* [Your instructions]
List every customer or subscriber group named in the sentence of the freenet TV and waipu.tv guidance talk that begins with "Moderate growth in", and state the development given for each group.

Segment Start: Given passage

So I would not, I think it is not a really, it's not a big miss of what some saw in the consensus. It's only a small miss of EUR 5 million, and definitely as it is a phasing, these EUR 5 million will help in the first quarter of 2024. Or in all other dimensions, I think, without any surprises, this bridge, and therefore, we ended with the free cash flow of nearly EUR 263 million. Dividend proposal, what we will give to the AGM in May is EUR 1.77 per share. I think this is easy math, which could be calculated out of the pre-free cash flow and out of our promise that we do pay out 80% of the free cash flow. Balance sheet on page 19, nothing new.
I think we, we saw it during the whole year. We have a very high equity ratio, much higher than our, in our financial policy, where we defined a lower limit of 25%. And the leverage, including leasing, it's still 1.2, very low, only bank debt, it's 0.6. So all in, yeah, I think I can only continue to say it, it's a very healthy balance sheet, what we do see here. Moving to the guidance. Yeah, I think with, with the revenue and, we, we see a stable development. It is not that relevant, as Christoph already said for us, but yeah, we, we, we try to keep it stable. We focus much more on EBITDA and free cash flow.
In EBITDA, we see this transitional year, where we think EUR 495 million-EUR 515 million looks reasonable to us now. I think this guidance gives us the possibility to invest into waipu.tv, wherever it is necessary. And I think what is important to know, we talk about something like 600,000 customers growth in waipu.tv, and even with this growth, we promise a stable and maybe slightly increasing guidance for the EBITDA, and the same for the free cash flow, EUR 260 million-EUR 280 million is the guidance here. On the subscriber side, yeah, it is something of a continuation of what we saw before.
Moderate growth in postpaid customers, significant growth in waipu.tv subscribers, and another year of a noticeable decrease of freenet TV customers. So we still do not see the floor, but I think we are of good hope that we will see it during the year with the measures what we took and what Christoph already discussed. Coming to page 21. Yeah, 2024 is definitely a transition year. Here, all the investments what we plan are listed, and all these investments will help us to have, in the midterm, to have much higher results and to increase the EBITDA further in the following years.
So what you do see here is, the ambition for 2025, but what we also plan is to publish an ambition in the second half of the year for the following years, so something like a midterm, midterm, ambition. But, I think it was too early to do it now because we do not know the effects from the change in the cable law. So I think we have to wait, what happens during the year, and then in the second half, we will definitely give you more detail, more details on our thinking about, the years beyond 2025. Last page from my side is the free cash flow bridge for 2024. On a net working capital side, we see another dip of something like EUR 40 million.

Segment End: Given passage
Segment Start: Data extracts

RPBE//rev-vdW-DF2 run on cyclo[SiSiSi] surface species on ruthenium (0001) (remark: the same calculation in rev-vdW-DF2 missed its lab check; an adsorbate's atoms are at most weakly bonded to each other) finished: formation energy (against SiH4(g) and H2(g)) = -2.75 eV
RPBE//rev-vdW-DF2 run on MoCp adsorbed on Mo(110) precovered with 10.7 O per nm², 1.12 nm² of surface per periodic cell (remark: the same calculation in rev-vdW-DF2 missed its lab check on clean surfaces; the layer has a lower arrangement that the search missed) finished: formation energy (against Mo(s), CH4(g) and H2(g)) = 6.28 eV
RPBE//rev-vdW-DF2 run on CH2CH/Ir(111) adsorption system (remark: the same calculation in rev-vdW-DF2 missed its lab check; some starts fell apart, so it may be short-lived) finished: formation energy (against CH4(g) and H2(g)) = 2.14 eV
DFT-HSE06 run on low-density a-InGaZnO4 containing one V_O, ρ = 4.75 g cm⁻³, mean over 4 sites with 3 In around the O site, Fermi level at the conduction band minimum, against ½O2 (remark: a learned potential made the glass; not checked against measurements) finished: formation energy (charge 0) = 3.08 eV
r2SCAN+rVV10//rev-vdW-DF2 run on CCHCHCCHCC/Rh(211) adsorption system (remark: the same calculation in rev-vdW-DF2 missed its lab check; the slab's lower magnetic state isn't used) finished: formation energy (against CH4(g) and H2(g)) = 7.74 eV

Segment End: Data extracts
Segment Start: Data extracts

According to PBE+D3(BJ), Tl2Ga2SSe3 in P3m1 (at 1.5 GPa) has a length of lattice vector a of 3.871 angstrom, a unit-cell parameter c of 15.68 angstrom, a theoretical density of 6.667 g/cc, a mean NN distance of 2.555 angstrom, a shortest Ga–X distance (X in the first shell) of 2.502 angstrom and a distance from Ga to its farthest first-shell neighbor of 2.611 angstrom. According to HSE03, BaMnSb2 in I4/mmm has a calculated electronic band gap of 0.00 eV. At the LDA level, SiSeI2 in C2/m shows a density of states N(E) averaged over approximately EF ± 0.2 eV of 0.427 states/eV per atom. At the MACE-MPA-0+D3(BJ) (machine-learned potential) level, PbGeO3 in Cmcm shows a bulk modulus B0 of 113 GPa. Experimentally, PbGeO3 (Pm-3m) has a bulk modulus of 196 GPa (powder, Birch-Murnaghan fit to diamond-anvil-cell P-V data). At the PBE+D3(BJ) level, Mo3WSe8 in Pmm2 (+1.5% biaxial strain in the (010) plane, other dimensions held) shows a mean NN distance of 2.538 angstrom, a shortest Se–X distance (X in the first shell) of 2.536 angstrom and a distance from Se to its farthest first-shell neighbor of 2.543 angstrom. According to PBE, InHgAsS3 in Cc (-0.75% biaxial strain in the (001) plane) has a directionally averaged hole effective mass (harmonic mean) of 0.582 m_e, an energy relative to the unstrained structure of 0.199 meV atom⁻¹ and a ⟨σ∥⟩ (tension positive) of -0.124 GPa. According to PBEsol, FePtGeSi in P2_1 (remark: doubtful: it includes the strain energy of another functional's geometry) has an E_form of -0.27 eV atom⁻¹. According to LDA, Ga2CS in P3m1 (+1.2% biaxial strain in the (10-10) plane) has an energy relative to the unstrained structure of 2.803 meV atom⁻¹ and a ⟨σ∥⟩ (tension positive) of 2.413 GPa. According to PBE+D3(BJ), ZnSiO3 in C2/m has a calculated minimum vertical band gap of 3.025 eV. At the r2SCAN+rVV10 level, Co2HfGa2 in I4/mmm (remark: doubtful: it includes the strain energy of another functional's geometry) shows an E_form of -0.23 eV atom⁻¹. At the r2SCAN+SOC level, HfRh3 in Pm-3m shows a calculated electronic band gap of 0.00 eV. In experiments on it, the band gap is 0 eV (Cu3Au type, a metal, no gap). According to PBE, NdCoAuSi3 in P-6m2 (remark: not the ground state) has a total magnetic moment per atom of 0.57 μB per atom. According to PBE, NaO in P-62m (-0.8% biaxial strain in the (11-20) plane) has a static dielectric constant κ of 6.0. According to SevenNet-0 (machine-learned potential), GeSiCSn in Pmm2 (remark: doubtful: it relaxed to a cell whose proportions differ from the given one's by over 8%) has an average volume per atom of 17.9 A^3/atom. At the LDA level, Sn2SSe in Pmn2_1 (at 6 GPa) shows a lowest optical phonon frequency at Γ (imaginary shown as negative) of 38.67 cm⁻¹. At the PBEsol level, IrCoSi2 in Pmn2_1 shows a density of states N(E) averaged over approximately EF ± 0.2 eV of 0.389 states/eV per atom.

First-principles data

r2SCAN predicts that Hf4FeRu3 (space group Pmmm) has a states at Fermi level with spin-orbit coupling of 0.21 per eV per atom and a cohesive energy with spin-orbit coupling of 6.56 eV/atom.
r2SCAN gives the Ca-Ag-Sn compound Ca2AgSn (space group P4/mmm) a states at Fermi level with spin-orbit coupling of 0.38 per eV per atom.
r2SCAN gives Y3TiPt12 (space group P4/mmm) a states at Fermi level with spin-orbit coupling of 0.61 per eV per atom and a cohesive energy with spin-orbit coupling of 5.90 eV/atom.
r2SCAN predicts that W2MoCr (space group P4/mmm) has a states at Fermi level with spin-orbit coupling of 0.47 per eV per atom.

Segment End: Data extracts

* [Exercise result]
Postpaid customers: moderate growth.
waipu.tv subscribers: significant growth.
freenet TV customers: another year of a noticeable decrease.